What this task involves → The word "computed" may appear in some lines of the data; copy every such line.

Supplied material →
****************

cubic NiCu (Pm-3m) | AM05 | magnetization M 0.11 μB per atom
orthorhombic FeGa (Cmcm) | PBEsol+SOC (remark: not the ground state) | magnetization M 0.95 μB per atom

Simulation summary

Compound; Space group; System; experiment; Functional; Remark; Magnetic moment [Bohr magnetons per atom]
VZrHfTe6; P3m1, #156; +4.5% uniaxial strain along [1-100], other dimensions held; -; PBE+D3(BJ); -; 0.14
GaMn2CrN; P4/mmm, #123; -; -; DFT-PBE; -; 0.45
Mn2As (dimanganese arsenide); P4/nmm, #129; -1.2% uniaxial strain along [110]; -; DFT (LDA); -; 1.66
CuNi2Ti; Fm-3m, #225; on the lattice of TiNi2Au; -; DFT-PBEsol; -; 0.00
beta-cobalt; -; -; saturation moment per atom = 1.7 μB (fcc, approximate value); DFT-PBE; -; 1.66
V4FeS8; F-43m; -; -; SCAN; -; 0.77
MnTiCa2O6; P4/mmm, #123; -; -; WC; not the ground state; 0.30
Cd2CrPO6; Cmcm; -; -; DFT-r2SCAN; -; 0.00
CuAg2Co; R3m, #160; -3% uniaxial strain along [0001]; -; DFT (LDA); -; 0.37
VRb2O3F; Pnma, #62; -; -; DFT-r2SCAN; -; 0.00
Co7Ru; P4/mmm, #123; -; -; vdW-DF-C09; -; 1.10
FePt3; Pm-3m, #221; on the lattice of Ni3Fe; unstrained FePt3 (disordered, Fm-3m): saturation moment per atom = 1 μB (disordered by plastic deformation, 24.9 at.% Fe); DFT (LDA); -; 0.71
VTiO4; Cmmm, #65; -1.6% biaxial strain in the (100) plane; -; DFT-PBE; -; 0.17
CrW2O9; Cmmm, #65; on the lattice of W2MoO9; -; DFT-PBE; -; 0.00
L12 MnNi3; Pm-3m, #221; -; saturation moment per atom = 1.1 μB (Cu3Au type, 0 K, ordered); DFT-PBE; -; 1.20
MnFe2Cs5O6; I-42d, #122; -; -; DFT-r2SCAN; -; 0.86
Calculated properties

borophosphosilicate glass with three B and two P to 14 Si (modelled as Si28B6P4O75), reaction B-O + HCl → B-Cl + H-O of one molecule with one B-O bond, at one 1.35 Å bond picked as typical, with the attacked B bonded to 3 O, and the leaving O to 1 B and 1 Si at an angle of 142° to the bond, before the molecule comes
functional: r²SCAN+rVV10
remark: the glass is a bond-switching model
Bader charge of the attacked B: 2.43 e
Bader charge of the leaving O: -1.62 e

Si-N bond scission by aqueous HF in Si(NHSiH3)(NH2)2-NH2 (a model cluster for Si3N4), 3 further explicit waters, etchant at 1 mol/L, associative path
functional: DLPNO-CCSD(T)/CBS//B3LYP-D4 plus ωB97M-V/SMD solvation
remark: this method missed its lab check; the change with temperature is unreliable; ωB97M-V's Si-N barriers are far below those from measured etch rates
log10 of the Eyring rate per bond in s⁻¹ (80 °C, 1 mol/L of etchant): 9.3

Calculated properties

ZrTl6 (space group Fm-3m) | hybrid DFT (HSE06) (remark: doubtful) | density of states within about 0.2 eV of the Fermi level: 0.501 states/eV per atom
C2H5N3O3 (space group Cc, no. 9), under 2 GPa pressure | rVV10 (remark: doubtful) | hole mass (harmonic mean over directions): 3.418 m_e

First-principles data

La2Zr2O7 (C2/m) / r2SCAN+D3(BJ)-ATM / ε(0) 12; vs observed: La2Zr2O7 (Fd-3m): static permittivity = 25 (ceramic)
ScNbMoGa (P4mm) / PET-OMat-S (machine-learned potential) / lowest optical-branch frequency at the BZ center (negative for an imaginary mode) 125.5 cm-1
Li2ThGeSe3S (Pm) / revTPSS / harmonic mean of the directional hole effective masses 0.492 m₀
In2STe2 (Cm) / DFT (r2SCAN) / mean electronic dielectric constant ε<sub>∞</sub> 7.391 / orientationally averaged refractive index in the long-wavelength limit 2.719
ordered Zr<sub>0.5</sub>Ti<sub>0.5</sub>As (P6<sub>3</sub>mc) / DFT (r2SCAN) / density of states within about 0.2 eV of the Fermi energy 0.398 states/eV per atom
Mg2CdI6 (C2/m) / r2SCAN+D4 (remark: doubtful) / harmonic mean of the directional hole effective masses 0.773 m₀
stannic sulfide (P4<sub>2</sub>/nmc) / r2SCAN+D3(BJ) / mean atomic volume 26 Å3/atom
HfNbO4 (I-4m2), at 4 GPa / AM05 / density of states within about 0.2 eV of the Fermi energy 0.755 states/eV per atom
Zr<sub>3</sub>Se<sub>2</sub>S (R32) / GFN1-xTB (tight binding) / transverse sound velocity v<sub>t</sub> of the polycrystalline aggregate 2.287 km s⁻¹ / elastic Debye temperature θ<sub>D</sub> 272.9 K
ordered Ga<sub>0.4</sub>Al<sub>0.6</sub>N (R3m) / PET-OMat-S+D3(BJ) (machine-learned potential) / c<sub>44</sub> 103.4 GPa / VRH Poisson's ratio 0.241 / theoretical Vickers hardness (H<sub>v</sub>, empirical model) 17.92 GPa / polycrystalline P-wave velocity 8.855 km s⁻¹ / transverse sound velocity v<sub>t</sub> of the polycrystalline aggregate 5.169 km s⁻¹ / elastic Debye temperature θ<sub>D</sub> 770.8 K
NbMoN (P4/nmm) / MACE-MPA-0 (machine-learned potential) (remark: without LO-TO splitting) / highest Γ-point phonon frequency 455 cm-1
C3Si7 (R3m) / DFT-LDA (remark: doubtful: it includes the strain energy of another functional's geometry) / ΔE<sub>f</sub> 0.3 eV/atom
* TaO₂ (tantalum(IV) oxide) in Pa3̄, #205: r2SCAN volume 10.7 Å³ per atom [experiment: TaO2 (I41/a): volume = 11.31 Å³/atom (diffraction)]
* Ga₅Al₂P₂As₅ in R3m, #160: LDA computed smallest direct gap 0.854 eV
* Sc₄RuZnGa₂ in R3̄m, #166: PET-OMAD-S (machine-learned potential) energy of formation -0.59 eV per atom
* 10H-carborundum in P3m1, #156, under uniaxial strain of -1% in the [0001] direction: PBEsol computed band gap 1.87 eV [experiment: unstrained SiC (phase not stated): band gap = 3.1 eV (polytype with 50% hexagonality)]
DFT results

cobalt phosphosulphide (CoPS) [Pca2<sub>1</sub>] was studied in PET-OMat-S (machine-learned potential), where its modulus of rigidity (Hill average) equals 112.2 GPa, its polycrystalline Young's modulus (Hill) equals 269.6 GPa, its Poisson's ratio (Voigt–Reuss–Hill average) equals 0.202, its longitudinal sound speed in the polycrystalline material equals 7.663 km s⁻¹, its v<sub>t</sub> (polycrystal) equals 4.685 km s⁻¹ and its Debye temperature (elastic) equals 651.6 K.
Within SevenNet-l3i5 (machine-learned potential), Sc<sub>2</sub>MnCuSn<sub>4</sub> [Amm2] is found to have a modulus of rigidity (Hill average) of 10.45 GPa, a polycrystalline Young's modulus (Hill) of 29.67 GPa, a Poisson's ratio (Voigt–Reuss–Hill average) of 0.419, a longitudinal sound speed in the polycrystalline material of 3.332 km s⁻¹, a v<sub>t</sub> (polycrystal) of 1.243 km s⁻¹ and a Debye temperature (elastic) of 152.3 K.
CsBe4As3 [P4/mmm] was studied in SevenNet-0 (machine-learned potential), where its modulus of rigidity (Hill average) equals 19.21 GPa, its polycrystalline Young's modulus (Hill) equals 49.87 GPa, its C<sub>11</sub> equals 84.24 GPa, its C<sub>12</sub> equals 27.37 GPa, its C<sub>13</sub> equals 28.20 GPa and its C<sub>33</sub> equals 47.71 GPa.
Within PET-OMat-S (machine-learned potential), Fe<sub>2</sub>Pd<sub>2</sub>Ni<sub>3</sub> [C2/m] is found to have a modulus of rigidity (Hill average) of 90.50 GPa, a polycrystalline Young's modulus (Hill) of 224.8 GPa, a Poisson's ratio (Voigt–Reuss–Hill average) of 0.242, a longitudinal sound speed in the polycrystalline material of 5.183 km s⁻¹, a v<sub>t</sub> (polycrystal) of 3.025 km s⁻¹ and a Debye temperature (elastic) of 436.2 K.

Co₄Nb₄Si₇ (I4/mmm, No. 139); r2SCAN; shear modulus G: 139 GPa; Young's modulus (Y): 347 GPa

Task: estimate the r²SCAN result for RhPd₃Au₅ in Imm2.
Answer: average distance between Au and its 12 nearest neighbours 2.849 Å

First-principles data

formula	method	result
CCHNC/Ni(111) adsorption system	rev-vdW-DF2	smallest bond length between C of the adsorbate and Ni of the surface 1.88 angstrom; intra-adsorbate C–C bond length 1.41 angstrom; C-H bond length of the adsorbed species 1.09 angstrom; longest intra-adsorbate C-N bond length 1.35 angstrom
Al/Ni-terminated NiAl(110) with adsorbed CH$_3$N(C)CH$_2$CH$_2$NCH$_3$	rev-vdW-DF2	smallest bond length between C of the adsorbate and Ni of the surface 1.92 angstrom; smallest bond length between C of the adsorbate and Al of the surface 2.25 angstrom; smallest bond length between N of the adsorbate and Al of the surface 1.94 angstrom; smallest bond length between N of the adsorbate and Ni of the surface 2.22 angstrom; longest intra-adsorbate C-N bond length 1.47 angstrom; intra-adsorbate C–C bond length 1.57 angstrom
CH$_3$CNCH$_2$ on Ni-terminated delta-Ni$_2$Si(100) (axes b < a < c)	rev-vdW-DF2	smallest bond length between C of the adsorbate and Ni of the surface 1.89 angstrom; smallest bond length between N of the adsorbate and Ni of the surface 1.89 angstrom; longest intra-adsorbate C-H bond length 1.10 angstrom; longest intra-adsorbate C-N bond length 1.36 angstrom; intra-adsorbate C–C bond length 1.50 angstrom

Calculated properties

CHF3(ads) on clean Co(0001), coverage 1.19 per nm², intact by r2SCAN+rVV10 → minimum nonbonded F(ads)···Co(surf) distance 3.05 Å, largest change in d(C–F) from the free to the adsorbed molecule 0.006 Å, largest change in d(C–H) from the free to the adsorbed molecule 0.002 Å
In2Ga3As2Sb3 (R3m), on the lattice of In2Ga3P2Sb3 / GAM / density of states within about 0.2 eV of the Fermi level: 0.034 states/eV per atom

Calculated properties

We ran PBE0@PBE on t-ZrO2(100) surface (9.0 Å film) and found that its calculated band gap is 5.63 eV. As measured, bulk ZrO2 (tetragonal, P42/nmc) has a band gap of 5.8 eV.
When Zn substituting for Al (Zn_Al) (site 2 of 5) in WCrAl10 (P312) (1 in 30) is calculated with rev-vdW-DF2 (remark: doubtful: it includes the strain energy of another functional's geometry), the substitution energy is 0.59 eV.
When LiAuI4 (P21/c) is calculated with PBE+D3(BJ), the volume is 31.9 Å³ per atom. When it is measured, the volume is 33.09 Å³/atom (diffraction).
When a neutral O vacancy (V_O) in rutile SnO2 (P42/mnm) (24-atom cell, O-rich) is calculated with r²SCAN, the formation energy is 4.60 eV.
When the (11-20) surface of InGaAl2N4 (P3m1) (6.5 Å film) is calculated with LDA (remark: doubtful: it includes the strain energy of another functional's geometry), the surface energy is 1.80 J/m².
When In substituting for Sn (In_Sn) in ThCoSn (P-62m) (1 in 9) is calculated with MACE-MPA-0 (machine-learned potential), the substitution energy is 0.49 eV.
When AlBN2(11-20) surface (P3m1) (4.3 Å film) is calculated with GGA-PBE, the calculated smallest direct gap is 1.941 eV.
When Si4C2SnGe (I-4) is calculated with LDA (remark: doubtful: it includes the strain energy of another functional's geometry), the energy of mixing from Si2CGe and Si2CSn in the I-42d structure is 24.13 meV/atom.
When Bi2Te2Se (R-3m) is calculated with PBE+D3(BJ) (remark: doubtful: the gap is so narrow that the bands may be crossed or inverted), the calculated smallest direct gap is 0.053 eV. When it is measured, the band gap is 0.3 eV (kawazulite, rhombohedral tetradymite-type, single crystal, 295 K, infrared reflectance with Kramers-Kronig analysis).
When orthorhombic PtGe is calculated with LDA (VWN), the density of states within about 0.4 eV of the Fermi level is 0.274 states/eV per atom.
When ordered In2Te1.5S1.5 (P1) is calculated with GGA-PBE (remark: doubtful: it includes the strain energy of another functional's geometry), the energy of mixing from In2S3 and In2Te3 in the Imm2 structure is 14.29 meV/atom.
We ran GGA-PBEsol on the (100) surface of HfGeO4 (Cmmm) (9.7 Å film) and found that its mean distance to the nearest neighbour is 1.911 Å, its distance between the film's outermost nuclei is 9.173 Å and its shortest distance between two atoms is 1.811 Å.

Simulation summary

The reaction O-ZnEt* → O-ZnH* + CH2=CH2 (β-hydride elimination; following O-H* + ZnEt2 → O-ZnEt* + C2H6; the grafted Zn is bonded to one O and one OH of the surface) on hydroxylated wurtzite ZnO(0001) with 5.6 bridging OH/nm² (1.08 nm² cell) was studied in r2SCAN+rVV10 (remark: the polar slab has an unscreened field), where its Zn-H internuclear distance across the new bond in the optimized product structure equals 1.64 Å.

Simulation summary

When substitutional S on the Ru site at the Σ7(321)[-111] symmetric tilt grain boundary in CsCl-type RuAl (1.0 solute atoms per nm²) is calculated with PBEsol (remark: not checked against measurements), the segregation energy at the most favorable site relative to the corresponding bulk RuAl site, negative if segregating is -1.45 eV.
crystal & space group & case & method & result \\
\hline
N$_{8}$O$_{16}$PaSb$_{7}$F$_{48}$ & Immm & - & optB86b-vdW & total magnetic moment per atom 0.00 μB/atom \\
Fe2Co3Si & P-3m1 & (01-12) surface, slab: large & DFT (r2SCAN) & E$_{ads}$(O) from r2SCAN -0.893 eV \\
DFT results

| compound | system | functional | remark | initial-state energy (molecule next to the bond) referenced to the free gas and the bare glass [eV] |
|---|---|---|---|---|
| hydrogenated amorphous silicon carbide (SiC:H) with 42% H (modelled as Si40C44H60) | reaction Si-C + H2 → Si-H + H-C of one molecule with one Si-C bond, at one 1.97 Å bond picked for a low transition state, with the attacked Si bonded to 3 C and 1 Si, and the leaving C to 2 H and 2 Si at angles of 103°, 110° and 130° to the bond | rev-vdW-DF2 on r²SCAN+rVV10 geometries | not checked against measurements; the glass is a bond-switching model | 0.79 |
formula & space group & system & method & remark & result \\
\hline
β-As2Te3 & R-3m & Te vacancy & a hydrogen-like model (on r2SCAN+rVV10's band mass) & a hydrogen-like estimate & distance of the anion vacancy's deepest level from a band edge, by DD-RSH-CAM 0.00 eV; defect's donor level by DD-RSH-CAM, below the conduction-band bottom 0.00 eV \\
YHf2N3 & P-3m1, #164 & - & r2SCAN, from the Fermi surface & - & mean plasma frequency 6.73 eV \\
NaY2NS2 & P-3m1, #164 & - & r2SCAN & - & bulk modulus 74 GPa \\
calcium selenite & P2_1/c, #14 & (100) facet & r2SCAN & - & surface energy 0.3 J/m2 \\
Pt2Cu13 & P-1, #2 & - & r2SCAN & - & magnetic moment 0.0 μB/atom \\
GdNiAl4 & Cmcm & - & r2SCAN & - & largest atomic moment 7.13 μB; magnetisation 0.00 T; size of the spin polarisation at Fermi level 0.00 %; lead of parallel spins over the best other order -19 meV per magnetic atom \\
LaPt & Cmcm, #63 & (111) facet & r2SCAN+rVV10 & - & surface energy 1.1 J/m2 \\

****************

Your solution →
* Ga₅Al₂P₂As₅ in R3m, #160: LDA computed smallest direct gap 0.854 eV
* 10H-carborundum in P3m1, #156, under uniaxial strain of -1% in the [0001] direction: PBEsol computed band gap 1.87 eV [experiment: unstrained SiC (phase not stated): band gap = 3.1 eV (polytype with 50% hexagonality)]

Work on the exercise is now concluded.